**TASK INSTRUCTIONS:**
Extract exactly those lines that lie between the start of the material and the line with "Each is one", including both boundary lines and no others.

- - - -

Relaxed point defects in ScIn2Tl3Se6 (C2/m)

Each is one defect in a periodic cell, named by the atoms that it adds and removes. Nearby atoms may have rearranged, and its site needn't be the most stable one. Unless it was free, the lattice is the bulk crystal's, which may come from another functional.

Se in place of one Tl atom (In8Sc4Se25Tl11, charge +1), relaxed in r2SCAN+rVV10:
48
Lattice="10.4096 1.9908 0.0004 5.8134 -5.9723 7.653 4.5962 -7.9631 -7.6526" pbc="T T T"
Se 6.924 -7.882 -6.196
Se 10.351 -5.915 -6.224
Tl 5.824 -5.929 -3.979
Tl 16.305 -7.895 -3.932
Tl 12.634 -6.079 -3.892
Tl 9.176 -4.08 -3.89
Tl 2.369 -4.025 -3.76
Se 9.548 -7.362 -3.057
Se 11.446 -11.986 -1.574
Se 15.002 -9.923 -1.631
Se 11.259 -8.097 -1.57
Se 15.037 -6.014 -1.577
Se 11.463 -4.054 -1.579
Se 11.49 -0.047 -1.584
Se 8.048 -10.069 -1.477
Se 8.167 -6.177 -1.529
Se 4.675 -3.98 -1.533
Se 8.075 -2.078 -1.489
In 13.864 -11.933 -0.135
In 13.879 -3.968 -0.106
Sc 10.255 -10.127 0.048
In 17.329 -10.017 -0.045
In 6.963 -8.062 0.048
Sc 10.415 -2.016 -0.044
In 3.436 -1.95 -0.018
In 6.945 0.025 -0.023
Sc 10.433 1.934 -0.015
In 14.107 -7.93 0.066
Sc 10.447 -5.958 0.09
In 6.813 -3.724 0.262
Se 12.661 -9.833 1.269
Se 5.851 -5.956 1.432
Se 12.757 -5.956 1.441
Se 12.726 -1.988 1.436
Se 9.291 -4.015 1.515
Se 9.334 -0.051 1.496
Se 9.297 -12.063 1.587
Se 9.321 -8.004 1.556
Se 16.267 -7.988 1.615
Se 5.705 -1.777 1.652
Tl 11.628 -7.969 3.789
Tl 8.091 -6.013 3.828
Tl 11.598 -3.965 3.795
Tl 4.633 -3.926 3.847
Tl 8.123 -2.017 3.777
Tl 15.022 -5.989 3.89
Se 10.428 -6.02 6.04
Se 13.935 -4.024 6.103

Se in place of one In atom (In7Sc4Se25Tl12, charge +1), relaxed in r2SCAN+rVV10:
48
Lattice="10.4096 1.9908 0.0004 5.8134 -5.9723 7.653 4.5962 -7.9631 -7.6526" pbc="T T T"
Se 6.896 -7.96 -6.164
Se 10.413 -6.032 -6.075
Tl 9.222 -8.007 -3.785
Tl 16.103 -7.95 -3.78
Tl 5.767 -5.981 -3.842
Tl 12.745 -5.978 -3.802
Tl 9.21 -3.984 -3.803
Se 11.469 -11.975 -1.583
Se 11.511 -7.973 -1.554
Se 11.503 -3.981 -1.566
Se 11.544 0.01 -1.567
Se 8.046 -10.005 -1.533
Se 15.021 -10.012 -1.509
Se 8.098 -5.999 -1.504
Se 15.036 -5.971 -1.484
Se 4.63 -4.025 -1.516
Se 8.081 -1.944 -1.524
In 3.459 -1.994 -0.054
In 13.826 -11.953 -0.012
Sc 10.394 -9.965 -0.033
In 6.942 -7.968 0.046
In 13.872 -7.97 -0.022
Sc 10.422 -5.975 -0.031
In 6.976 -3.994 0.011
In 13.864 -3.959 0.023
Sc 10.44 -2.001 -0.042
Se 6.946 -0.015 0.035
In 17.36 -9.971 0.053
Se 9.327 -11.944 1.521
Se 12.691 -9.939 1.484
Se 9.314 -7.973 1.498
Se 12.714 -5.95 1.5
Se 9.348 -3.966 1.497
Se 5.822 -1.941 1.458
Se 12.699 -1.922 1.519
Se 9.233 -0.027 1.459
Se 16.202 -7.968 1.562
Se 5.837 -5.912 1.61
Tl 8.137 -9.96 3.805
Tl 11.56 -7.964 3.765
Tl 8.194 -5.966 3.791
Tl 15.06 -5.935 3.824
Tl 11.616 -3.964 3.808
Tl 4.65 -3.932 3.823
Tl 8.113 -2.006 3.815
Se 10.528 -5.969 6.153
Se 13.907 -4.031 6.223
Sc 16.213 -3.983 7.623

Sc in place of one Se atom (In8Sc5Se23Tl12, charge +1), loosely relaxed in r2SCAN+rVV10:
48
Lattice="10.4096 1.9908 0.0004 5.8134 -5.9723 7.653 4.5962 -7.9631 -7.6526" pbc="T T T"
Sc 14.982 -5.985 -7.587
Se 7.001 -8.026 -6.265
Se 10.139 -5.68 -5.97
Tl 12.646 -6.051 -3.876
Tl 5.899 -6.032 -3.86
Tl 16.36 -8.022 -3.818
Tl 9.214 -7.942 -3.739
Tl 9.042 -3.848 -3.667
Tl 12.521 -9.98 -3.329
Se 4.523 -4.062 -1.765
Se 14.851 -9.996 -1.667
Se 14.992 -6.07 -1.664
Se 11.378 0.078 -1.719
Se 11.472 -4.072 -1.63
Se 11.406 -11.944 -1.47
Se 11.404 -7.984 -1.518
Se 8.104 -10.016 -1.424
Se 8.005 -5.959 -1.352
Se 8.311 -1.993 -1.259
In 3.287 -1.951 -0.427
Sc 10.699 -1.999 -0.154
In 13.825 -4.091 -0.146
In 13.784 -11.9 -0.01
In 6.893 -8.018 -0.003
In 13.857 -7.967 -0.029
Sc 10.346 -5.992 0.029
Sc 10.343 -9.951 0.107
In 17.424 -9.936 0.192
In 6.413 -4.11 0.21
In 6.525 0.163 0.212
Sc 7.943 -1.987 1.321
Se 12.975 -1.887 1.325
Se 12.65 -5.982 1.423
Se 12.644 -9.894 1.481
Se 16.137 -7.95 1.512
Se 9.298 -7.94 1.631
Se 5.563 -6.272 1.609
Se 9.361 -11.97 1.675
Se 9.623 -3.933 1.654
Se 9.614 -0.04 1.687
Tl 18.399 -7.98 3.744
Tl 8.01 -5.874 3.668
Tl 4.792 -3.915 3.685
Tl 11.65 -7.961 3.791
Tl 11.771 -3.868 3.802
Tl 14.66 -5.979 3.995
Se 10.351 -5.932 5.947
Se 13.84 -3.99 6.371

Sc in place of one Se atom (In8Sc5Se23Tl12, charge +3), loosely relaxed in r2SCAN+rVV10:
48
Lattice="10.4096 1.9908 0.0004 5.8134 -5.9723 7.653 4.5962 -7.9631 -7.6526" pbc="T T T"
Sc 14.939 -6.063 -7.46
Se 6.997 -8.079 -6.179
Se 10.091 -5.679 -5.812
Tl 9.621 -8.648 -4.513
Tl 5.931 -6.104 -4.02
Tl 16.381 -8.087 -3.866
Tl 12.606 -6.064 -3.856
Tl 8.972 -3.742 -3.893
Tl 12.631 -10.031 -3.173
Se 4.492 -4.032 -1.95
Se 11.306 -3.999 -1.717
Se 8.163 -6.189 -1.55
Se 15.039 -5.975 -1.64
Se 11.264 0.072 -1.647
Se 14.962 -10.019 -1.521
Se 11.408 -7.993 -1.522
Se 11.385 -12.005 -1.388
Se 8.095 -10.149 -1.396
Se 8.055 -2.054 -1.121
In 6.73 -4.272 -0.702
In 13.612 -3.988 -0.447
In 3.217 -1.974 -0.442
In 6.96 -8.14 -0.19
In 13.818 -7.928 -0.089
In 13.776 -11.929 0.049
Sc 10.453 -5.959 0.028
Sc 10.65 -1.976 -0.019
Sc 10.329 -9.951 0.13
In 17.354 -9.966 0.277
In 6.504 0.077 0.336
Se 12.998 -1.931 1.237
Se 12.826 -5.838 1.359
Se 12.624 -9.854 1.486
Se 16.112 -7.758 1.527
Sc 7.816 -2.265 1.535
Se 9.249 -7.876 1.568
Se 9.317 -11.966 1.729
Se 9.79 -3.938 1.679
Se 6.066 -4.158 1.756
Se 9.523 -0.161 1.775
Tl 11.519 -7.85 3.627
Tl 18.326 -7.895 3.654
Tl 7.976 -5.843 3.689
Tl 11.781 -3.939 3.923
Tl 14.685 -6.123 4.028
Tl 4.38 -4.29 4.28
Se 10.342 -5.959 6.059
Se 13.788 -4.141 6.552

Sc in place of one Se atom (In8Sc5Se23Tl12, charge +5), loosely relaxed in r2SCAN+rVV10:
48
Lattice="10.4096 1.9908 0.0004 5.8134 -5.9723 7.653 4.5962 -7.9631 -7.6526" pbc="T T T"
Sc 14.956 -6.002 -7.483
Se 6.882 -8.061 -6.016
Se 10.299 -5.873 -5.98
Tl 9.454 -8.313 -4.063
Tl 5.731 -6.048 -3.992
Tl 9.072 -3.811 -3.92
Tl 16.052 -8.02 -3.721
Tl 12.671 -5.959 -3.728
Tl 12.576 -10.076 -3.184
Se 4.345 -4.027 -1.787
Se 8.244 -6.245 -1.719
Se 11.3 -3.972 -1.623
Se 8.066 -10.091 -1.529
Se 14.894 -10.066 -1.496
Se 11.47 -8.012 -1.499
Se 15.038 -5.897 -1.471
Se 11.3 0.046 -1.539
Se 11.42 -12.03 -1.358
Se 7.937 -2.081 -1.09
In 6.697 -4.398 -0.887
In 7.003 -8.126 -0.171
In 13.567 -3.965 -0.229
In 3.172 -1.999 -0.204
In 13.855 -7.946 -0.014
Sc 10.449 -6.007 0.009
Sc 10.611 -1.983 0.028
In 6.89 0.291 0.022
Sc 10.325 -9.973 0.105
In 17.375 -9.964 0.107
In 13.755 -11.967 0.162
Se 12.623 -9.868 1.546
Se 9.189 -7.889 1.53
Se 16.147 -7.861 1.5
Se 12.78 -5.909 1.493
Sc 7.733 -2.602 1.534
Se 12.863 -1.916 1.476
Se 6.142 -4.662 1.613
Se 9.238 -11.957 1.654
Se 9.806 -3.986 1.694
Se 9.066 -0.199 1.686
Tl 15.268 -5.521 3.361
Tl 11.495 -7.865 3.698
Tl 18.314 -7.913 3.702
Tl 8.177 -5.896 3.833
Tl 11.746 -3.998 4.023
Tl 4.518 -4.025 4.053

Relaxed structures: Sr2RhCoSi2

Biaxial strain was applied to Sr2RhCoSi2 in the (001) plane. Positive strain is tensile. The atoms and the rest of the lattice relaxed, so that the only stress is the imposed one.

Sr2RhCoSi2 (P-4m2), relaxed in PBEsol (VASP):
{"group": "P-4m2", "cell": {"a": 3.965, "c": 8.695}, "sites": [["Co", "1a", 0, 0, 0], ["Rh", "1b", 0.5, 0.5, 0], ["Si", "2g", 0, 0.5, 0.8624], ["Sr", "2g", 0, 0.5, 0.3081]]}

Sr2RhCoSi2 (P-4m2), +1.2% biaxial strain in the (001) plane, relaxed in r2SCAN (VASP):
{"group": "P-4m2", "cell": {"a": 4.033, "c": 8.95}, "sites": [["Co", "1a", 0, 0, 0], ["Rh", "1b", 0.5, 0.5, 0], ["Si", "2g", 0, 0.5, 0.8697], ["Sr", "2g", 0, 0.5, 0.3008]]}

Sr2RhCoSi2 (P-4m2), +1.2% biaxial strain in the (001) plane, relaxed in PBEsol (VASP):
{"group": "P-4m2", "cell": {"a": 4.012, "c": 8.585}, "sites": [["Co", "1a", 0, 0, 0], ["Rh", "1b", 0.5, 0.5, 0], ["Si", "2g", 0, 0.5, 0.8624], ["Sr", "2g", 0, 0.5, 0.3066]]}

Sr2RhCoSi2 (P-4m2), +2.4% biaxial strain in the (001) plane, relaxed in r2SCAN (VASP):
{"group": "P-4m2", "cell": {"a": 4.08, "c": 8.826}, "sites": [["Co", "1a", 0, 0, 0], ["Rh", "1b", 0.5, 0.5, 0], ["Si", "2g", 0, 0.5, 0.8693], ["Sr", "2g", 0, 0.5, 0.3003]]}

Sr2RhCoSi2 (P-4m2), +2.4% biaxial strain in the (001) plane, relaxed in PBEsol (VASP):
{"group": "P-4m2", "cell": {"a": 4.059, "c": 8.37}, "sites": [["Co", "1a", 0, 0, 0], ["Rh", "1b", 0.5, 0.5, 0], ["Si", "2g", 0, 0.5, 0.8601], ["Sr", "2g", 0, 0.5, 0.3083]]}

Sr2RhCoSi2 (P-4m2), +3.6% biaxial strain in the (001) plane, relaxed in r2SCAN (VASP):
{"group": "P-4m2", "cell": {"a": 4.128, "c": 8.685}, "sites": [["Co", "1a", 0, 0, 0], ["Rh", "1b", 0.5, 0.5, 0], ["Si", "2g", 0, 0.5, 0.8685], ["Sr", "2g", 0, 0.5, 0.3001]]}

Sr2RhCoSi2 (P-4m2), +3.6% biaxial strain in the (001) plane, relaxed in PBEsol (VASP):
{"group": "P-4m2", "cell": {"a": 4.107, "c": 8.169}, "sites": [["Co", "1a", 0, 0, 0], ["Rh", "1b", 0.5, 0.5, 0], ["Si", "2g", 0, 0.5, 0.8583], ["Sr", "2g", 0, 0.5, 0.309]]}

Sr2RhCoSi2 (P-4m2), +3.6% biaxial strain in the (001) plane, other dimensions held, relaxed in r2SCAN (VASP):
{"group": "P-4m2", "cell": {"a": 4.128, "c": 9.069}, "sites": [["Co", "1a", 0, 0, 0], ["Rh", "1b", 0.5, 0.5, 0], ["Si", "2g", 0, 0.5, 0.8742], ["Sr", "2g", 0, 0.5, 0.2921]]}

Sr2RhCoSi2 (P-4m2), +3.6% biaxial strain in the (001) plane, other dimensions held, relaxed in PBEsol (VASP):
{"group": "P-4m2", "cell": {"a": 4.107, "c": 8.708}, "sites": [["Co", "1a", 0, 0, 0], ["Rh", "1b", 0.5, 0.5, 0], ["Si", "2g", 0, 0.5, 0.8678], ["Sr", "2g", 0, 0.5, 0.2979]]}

- - - -

**ANSWER TO THIS PROBLEM:**
Relaxed point defects in ScIn2Tl3Se6 (C2/m)

Each is one defect in a periodic cell, named by the atoms that it adds and removes. Nearby atoms may have rearranged, and its site needn't be the most stable one. Unless it was free, the lattice is the bulk crystal's, which may come from another functional.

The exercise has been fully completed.